China’s Closing Coal Mines Too Slow to Meet Capacity-Cut Targets
The country’s cuts are behind schedule, with about 95 million metric tons of capacity reduced by the end of July, or 38 percent of the annual target of 250 million tons, the National Development and Reform Commission, the country’s economic planner, said in a statement on its website on Thursday.
Coal companies in major coal-producing provinces including Shanxi and Inner Mongolia have no plans to execute their coal-capacity reduction work until the last quarter, which could put the annual reduction target at risk, NDRC said.
Coal companies should now “report their progress in coal capacity production on a monthly basis, and should strive to finish their assigned reduction quota in the early part of November,” NDRC said.

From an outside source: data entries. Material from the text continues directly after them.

Calculated properties

1. gaseous VOCl3⁻, doublet, anion of: trichlorooxovanadium: ωB97X-D3(BJ) interatomic distance d(V-O) 1.559 angstrom, center–ligand internuclear distance R(V–Cl) 2.261 angstrom, narrowest Cl–V–Cl angle 104 deg, ∠(Cl–V–Cl)_max 113 deg, smallest angle subtended at vanadium by its chlorine and oxygen neighbours 106 deg, widest Cl–V–O angle 114 deg
2. AuAl in P21/m, single-crystalline, (110) top surface, I ∥ [001], specularity parameter p = 0 at all surfaces: r²SCAN + a Boltzmann size-effect model (remark: not checked against measurements; its bulk resistivity comes from a calculation that missed its lab check) ρ(295 K) of a square wire, w = h = 5 nm 19.8 μΩ cm, ρ(295 K) of a square wire, w = h = 10 nm 13.9 μΩ cm, ρ(295 K) of a square wire, w = h = 20 nm 10.9 μΩ cm
3. 2H-aluminum nitride, (Mg_Al + H_i) complex, most favourable atomic arrangement for each defect charge: HSE06 (remark: the pair may not be bound; not checked against measurements) formation enthalpy change ΔHf of the defect (q = -2, EF = E_VBM) at -1.5% hydrostatic volumetric strain 184 meV, formation enthalpy change ΔHf of the defect (q = -2, EF = E_VBM) at +1.5% hydrostatic volumetric strain -186 meV, strain-induced shift in formation energy under -2% in-plane biaxial strain on (001), q = -2, EF = E_VBM 658 meV, strain-induced shift in formation energy under +2% in-plane biaxial strain on (001), q = -2, EF = E_VBM -725 meV, change in defect formation energy at -1% strain under uniaxial stress along [100] for charge state -2, most favorable orientation, Fermi level at the VBM 127 meV, change in defect formation energy at +1% strain under uniaxial stress along [100] for charge state -2, most favorable orientation, Fermi level at the VBM -135 meV
4. SiH4 adsorbate on NH2/NH-terminated β-Si3N4(10-10) (4.5 NH2 nm⁻², 4.5 NH nm⁻²), intact molecule, surface coverage 0.76 nm^-2: r²SCAN+rVV10 q_ads (Bader, net) 0.00 e, vacuum-level change caused by the adsorbate 0.08 eV
5. one Ne atom on free-standing monolayer h-BN with a ten-atom hole (two fused rings) whose 8 rim atoms each carry one H, the relaxed defect's two sides differ, and one is called the upper, in its physisorption well on the upper side: HSE06-D3(BJ) on r²SCAN+rVV10 geometries computed Γ-point energy gap Eg in a supercell with 94 sheet atoms 5.62 eV
6. non-resonant production of the fragment ion pair Sc⁺ + SH⁻ by electron impact on gaseous Sc(SH): B2GP-PLYP-D3(BJ)//ωB97X-D3(BJ) (remark: not checked against measurements; a ground state's spin is unsure) thermodynamic threshold (T = 0 K) 7.45 eV
7. amorphous form of InGaZnO4, In atom (bonded to 5 O; 3.04 Å from the defect) at interstitial H (charge -1; as a hydroxyl; nearest metals Ga at 2.3 Å, In at 2.4 Å, Ga at 2.4 Å, Ga at 2.6 Å and In at 3.0 Å): r²SCAN (remark: such values missed their lab check, which had only other elements; a learned potential made the glass; metals trap two of the electrons, and in HSE06 such forms are almost never as stable as charge +1; includes a lasting rearrangement of the glass) ¹¹⁵In quadrupole coupling C_Q (eQV_zz/h) -173 MHz, electric field gradient asymmetry parameter 0.85
8. HF + SiF2(OH)2 → H2O + SiF3(OH) (in water), undissociated solutes at 1 mol L⁻¹ in pure water, no explicit solvent molecules: LC-ωPBE-D3(BJ)/SMD//B3LYP-D4 (remark: checked against only a few measurements; the continuum hydrates HF too weakly) ΔG of reaction (25 °C) -18.0 kJ mol⁻¹
9. HCOOH* dissociation to CHOH* + O* at the (111) surface of rhodium: rev-vdW-DF2 (remark: this method missed its lab check) barrier height from the adsorbed reactant to the transition state 1.03 eV, transition-state energy referenced to the vapor-phase reactant 0.29 eV
10. hexagonal lanthanum oxide in P-3m1, (V_O + H_i) complex, charge -2, spin 3/2, on the O site with 4 La at a mean 2.39 Å, about C3v symmetry, nucleus: O with 4 La at 2.31 to 2.46 Å, 2.41 Å from the atom with the most spin, mean of 3 alike: PBEsol on HSE06 geometries (remark: the ground state is unsure) ¹⁷O Fermi contact term -0.01 MHz, ¹⁷O anisotropic hfi parameter (A∥ − a)/2 0.91 MHz, net spin within the atom's Voronoi cell 0.125 electrons
11. amorphous Al2O3/monolayer MoS2 stack, added F atom (bonded to 1 Al at 1.66 Å; 0.8 Å into the amorphous Al2O3 from the interface) at an O dangling bond (backed by one Al) with F in place of the O (charge 0; 0.8 Å into the amorphous Al2O3 from the interface) in a stack: HSE06 on HSE06+D3(BJ) geometries (remark: one small model of the interface) ground-state IAO charge of F -0.60 e
12. reaction Ru(acac)(CO)2* → Ru(CO)2* + acac* on Ru/Si-terminated CsCl-type RuSi(110), acac: acetylacetonate: harmonic transition-state theory on r²SCAN+rVV10//rev-vdW-DF2 (remark: the same calculation in rev-vdW-DF2 missed its lab check on barriers; the saddle is mainly another motion than the bond's breaking) 200 °C forward rate constant, log10(k/s⁻¹) -3.6, 300 °C forward rate constant, log10(k/s⁻¹) -0.6, 400 °C forward rate constant, log10(k/s⁻¹) 1.4, log10 of the reverse rate coefficient in s⁻¹ per surface site at 300 °C, for unit coverages of the reacting species 2.9
13. product complex (PC) for the ligand exchange RhCl(CO)2(g) + Zn(C2H5)2(g) → Rh(C2H5)(CO)2(g) + Zn(C2H5)Cl(g), singlet spin state: ωB97X-D3(BJ) entropy difference ΔS vs. free reactants (298 K, 1 bar) -184.0 J/(mol K), Rh–Zn bond length (additional bond between the reactants) 2.49 angstrom, Rh-Zn Mayer bond order (extra bond between the reactants) 0.29, overall charge on the first reactant's atoms by Hirshfeld (stockholder) partitioning -0.07 e
14. Si40O40N18C10H14 model of amorphous SiOCN with 11 at.% hydrogen, one NH3 molecule, at one cell's bottleneck, in a ring of 8 Si, 2 C, 1 N and 5 O atoms, centred 2.22 Å from the nearest atom of the undisturbed glass, closest contact H to N 1.91 Å, at the transition state: r²SCAN+rVV10 (remark: the glass is a bond-switching model) rigid-host harmonic frequency ω of guest mode 7 (in descending order of frequency) 550 cm^-1, rigid-host harmonic frequency ω of guest mode 8 (in descending order of frequency) 430 cm^-1, rigid-host harmonic frequency ω of guest mode 9 (in descending order of frequency) 330 cm^-1, rigid-host harmonic frequency ω of guest mode 10 (in descending order of frequency) 300 cm^-1, rigid-host harmonic frequency ω of guest mode 11 (in descending order of frequency) 200 cm^-1
15. O vacancy with added NH near the interface of amorphous HfO2 on amorphous In3GaZn2O8, 0.5 angstroms inside the In3GaZn2O8 (amorphous) from interface 1: HISS (remark: one site in one model; a metastable level in HSE06; the glass itself may hold the carrier; the passivant doesn't stay bonded at the defect; the same calculation in HSE06 missed its lab check) (+1/0) charge transition level above the a-In3GaZn2O8 VBM 0.96 eV
16. the gas-phase reaction Si(CH3)3(N(CH3)2) + SiF(OH)(OSiH3)2 → Si(CH3)3(OSiF(OSiH3)2) + HN(CH3)2, second reactant: a molecular model of a silanol beside a fluoride; surface modeled: silica: transition-state theory with Eckart tunneling on ωB97M-V//ωB97X-D3(BJ) (remark: not checked against measurements) log10 per-collision reaction probability (HPL, 100 °C) -10.9, log10 per-collision reaction probability (HPL, 200 °C) -10.4, log10 per-collision reaction probability (HPL, 300 °C) -10.1, log10 per-collision reaction probability (HPL, 400 °C) -9.8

The companies were earlier required to meet their targets by the end of December.
Besides tackling pollution, the Chinese government says it wants to eliminate unprofitable companies in industries such as coal and steel that are struggling with a glut of capacity. The country plans to eliminate as much as 500 million tons of coal production capacity, and consolidate a further 500 million tons by 2020.
“This sends a strong signal that China’s determination in cutting coal overcapacity remains unchanged,” Deng Shun, an analyst with ICIS China, a commodity researcher, said by phone. “The major coal producing regions planning to cut capacity the most in the fourth quarter means that supplies will be tight this winter and prices will increase.”
Authorities last month threatened to punish regional governments for failing to close unneeded coal mines as only 29 percent of the coal capacity reduction target was met in the first half of the year.
Shenhua Group Corp., the country’s biggest coal producer, has met all of its annual capacity reduction target, while Shaanxi Coal and Chemical Industry Group Co. has met 86 percent of its annual target, according to the NDRC statement posted on Thursday.